Dive Brief:
- Barclays has agreed to pay $361 million to settle charges that it sold far more in structured debt products than it was allowed, the Securities and Exchange Commission (SEC) said Thursday.
- Individual employees may face disciplinary action and pay cuts in connection with the findings of the SEC review, Barclays said in its own statement Friday.
- The settlement puts to rest an error the bank discovered in March, when it abruptly halted share creation in two exchange-traded notes after realizing it had oversold its limit by $17.7 billion.
Dive Insight:
The error stems from a previous SEC enforcement action. As part of a $97 million settlement that it overcharged clients, Barclays in 2017 lost its status as a “well-known seasoned issuer.” That status had previously enabled the bank to automatically update the amount of structured products it meant to sell. The bank in 2019 set its maximum at $20.8 billion, but in March realized it had sold some $38.5 billion.
Barclays personnel understood that the bank, upon losing its status, needed to track actual offers and sales of securities in real time against the bank’s registered limit, but it failed to establish an internal control to do so, the SEC said Thursday.
The regulator did, however, note that Barclays repaid investors upon discovering the error. The $361 million figure breaks down to a $200 million fine to the SEC and $161 million in disgorgement and pre-judgment interest.

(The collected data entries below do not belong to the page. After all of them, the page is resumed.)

# ML estimates for possibly hypothetical materials (not simulated directly)

| Crystal | Symmetry | System | Theory | Surface energy per unit area [J/m²] |
|---|---|---|---|---|
| Pd8CrSb2 | C2/m | (51-1) surface | ML-r²SCAN | 1.24 |
| Ta3Zr | Pm-3n | (321) surface | ML-r²SCAN | 2.29 |
| AgCu3InS5 | P1 | (001) surface | ML-r2SCAN+rVV10 | 0.59 |
| N2O3 (nitrous anhydride) | P-3m1 | (01-11) surface | ML-r²SCAN | 0.03 |
| PtSn2 | Fm-3m | (210) surface | ML-GGA-PBEsol | 0.75 |
| CPN3 | Cmcm | (131) surface | ML-r2SCAN+rVV10 | 0.32 |
| Rh2AsS2 | P212121 | (102) surface | ML-r2SCAN+rVV10 | 1.22 |
| MgSnI6 | R3 | (02-21) surface | ML-r2SCAN+rVV10 | 0.18 |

"While we acknowledge Barclays’ efforts to identify, disclose and remediate this conduct, the control deficiencies and the scope of the conduct at issue here was simply staggering,” Gurbir Grewal, director of the SEC’s division of enforcement, said Thursday. “The time for other firms employing similar shelf registrations to take notice and improve their internal compliance and control functions is now.”

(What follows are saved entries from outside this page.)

Machine-learning estimates for real and hypothetical materials (not simulated directly)

Calculations on MgZn2As2 (P42/nmc) (temperature: 300) with ML-r2SCAN meta-GGA yield an isotope-pure κ_ph at room temperature, averaged over directions (BTE, r2SCAN) of 1.58 W/mK.
Calculations on K2PdP2 (Cmcm) with ML-r2SCAN meta-GGA yield an isotope-pure κ_ph at room temperature, averaged over directions (BTE, r2SCAN) of 1.14 W/mK.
crystal, symmetry, system, method, result
TlIn6PbCl15, P312, -, ML-r2SCAN and r2SCAN+rVV10, static dielectric constant 13.0
LiSr2SiO4F, P21/m, at 300 K, ML-r2SCAN, isotopically pure lattice thermal conductivity 1.52 W/(m K)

Barclays neither admitted nor denied the SEC’s findings but agreed to cease and desist, and to take compliance measures.
“The fact that this over-issuance matter occurred in the first place is particularly disappointing,” Barclays CEO C.S. Venkatakrishnan told The Wall Street Journal in July, adding that the bank would “try ceaselessly to improve” and avoid future mistakes.
Thursday’s penalty marks the second nine-figure regulatory hit Barclays has taken this week. The SEC and the Commodity Futures Trading Commission (CFTC) fined the British lender $200 million Tuesday in connection with industrywide misuse of messaging platforms and faulty record-keeping that cost 11 banks a total of $1.8 billion in penalties.
Barclays had anticipated Thursday’s fine. It estimated in July the debt-product oversale error would cost the bank about £581 million, according to The Wall Street Journal. It set aside £165 million during the second quarter to cover a potential SEC penalty, the Financial Times reported.